Please give back only the lines below from the one containing "0.188 states/eV per atom | - |" to the one containing "3.346 Bohr magnetons | - |", each repeated word for word, both ends included.

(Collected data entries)
########################################

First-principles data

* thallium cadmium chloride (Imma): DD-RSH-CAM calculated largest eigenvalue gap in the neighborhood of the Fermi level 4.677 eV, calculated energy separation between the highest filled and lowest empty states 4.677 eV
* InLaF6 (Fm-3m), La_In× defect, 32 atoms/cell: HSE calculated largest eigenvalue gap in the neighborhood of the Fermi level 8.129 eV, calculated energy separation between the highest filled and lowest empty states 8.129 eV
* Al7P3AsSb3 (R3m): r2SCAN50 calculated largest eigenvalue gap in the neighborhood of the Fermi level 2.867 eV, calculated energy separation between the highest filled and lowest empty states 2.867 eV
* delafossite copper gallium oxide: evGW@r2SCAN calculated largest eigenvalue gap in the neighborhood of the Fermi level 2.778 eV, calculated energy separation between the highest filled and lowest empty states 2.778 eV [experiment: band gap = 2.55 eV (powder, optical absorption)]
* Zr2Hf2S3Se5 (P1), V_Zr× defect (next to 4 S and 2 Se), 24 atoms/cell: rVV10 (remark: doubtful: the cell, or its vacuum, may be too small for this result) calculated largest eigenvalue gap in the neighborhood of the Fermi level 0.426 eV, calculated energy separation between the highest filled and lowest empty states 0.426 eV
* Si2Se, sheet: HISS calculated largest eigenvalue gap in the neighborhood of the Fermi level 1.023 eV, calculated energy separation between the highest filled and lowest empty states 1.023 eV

########################################

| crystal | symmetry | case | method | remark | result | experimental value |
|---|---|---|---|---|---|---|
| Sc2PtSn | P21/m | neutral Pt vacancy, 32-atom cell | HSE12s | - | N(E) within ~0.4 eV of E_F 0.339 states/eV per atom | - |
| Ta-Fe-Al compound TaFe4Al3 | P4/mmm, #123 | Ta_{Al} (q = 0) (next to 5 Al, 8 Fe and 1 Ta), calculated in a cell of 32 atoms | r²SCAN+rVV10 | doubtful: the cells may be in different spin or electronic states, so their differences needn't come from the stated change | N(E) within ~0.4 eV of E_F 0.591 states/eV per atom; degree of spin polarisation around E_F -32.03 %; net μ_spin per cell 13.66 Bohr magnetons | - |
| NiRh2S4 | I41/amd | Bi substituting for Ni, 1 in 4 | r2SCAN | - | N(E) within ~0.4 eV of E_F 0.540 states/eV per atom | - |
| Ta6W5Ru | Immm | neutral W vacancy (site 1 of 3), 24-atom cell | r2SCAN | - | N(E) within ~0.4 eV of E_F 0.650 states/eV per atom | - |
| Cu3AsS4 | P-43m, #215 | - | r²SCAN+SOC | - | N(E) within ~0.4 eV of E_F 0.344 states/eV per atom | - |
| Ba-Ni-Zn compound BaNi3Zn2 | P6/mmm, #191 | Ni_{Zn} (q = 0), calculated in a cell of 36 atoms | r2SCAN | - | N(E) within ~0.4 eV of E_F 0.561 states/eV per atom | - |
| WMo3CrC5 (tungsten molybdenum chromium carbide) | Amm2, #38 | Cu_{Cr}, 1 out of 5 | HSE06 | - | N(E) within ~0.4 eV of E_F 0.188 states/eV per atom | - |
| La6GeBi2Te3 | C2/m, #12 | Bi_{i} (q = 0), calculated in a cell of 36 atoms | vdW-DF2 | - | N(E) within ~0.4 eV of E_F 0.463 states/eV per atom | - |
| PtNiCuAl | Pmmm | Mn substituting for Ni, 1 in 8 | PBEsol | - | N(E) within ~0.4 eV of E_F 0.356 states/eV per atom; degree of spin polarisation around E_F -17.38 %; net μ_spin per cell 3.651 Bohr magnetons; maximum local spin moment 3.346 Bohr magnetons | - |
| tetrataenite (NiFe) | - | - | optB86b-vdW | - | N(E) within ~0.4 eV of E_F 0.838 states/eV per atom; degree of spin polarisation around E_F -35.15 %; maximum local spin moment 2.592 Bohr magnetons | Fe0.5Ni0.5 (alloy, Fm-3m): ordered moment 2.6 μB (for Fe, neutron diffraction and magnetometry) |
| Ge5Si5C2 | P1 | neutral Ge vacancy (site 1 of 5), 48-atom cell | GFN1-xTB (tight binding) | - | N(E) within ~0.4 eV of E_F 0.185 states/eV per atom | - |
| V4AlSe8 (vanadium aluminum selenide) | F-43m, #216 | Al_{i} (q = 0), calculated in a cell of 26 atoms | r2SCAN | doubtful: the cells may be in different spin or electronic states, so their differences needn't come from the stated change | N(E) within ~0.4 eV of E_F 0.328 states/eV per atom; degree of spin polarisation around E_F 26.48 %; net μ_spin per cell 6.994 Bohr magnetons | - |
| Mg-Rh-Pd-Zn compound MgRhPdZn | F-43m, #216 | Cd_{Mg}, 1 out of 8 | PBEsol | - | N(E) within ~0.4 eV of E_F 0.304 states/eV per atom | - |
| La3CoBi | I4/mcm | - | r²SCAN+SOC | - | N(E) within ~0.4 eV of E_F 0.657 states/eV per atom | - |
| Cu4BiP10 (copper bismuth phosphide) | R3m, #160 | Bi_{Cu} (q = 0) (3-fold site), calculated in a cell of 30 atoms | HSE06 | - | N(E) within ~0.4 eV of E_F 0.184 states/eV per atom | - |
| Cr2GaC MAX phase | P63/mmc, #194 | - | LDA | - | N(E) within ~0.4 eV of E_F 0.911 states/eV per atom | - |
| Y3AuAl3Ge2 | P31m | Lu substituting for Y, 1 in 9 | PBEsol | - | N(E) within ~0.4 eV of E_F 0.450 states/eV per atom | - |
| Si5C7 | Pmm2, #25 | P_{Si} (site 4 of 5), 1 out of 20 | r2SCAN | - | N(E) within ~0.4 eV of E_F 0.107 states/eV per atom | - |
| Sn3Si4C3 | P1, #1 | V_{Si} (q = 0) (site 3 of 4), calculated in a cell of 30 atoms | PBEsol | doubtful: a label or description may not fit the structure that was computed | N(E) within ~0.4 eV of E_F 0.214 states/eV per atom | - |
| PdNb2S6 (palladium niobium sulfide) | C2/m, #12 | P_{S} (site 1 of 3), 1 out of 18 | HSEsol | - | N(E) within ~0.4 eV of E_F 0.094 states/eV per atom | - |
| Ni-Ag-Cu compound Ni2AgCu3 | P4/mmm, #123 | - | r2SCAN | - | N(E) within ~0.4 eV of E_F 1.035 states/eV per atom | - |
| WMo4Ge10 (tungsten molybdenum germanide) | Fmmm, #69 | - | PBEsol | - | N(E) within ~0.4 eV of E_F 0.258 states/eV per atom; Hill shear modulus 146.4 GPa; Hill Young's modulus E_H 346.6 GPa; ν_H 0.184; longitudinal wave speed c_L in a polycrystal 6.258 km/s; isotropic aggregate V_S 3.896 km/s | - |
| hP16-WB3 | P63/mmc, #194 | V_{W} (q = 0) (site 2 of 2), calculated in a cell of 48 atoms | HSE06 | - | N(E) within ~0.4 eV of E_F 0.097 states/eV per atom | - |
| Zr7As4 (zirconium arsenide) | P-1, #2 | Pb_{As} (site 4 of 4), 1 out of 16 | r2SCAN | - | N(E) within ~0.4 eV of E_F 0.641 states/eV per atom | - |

########################################

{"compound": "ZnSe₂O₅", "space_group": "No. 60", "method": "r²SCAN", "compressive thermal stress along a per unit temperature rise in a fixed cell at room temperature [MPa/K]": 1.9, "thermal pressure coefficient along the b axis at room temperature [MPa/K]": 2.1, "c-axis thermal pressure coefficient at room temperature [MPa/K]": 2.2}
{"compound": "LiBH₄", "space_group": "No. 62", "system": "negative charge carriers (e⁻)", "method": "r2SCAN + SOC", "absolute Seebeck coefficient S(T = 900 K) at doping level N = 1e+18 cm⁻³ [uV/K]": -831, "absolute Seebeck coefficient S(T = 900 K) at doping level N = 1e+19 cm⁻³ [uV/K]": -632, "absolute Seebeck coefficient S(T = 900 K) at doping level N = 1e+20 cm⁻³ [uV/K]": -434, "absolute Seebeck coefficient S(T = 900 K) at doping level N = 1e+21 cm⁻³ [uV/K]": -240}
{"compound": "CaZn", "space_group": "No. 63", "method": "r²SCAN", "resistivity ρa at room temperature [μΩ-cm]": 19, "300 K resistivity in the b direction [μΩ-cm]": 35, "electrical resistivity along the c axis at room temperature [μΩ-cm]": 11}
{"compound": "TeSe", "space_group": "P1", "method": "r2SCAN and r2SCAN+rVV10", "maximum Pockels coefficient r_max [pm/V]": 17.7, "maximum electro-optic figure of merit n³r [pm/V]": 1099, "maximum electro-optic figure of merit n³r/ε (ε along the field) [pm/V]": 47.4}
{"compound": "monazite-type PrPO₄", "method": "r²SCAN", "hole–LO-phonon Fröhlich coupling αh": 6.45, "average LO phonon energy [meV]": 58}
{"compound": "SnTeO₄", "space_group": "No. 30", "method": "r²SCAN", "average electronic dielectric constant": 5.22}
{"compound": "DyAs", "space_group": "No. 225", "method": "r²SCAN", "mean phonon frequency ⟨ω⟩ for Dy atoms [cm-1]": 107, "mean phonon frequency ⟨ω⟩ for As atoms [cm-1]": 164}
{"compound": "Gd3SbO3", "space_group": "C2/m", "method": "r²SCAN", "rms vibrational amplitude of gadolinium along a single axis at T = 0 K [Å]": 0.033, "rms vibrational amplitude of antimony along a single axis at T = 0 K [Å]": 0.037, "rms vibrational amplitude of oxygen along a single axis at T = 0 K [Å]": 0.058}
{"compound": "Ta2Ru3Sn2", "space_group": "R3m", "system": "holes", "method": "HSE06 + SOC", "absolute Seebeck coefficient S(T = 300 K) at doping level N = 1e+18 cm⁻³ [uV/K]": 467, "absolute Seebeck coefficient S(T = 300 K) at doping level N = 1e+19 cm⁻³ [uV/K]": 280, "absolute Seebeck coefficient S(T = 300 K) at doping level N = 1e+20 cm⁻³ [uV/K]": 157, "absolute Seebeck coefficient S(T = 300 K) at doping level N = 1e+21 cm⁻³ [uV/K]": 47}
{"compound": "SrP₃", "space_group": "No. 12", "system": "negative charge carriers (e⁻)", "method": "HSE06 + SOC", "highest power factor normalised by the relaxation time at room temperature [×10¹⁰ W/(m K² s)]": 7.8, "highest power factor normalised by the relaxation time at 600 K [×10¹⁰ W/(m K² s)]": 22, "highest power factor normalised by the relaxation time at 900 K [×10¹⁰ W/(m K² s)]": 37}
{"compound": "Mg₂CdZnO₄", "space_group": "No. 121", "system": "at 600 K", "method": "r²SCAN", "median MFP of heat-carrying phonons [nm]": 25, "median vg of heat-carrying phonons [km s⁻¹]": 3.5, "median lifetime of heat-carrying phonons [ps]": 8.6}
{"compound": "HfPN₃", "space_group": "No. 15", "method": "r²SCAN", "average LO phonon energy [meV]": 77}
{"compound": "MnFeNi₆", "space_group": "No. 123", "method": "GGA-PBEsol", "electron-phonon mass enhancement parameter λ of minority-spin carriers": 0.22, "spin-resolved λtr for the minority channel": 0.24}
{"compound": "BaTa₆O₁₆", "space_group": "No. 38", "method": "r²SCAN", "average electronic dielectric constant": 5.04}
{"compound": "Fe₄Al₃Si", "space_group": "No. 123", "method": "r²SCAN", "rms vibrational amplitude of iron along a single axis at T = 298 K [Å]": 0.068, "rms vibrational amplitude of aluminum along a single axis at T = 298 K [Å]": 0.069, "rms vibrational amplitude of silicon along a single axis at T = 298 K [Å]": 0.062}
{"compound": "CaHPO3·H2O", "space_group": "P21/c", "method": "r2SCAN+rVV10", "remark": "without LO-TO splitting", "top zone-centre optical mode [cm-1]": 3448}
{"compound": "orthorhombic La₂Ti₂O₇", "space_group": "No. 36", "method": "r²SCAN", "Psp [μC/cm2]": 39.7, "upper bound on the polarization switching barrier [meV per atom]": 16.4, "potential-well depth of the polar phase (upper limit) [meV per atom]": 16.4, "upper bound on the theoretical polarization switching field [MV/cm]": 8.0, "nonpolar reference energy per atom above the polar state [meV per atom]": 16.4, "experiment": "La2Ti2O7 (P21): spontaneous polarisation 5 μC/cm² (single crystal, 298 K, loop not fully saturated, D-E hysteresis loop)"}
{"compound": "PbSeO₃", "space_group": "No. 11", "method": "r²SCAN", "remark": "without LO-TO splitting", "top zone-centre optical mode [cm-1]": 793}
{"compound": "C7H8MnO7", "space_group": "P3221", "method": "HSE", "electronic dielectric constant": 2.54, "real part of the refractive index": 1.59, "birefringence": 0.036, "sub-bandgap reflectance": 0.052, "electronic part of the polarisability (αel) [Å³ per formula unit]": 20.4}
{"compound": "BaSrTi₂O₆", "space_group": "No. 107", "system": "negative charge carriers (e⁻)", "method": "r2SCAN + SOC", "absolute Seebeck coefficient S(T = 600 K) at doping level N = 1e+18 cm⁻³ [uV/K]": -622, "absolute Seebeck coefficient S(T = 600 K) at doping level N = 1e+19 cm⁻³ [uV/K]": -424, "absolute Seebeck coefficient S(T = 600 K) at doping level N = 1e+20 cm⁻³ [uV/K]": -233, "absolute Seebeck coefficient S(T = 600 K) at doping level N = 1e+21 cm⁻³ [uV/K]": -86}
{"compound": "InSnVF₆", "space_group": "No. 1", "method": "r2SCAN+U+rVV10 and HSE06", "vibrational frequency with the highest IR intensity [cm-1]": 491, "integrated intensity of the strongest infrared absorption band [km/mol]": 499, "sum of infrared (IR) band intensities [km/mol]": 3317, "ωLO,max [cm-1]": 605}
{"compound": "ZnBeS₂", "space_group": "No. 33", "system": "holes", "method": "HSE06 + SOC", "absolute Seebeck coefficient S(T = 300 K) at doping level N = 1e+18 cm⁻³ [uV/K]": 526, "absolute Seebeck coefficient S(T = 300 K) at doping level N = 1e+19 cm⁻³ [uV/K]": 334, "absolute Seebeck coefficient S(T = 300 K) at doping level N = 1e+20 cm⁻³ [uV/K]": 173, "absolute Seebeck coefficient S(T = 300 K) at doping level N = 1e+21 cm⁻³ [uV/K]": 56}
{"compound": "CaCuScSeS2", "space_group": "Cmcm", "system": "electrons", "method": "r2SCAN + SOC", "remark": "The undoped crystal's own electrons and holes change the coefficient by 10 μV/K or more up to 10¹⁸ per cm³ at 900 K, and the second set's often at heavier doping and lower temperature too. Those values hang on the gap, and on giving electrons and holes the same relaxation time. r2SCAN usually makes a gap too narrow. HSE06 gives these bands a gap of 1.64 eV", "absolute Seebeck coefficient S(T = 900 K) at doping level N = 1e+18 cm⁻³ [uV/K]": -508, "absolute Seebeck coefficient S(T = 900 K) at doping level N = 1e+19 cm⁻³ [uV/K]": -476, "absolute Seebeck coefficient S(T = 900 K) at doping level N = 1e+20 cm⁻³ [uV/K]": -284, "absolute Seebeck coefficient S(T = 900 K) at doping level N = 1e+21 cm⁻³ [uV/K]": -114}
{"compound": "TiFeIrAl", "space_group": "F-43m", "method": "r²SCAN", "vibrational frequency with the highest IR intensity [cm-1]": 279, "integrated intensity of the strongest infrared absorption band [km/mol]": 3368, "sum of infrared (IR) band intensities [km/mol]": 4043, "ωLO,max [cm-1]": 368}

########################################

▸ Task response:
| WMo3CrC5 (tungsten molybdenum chromium carbide) | Amm2, #38 | Cu_{Cr}, 1 out of 5 | HSE06 | - | N(E) within ~0.4 eV of E_F 0.188 states/eV per atom | - |
| La6GeBi2Te3 | C2/m, #12 | Bi_{i} (q = 0), calculated in a cell of 36 atoms | vdW-DF2 | - | N(E) within ~0.4 eV of E_F 0.463 states/eV per atom | - |
| PtNiCuAl | Pmmm | Mn substituting for Ni, 1 in 8 | PBEsol | - | N(E) within ~0.4 eV of E_F 0.356 states/eV per atom; degree of spin polarisation around E_F -17.38 %; net μ_spin per cell 3.651 Bohr magnetons; maximum local spin moment 3.346 Bohr magnetons | - |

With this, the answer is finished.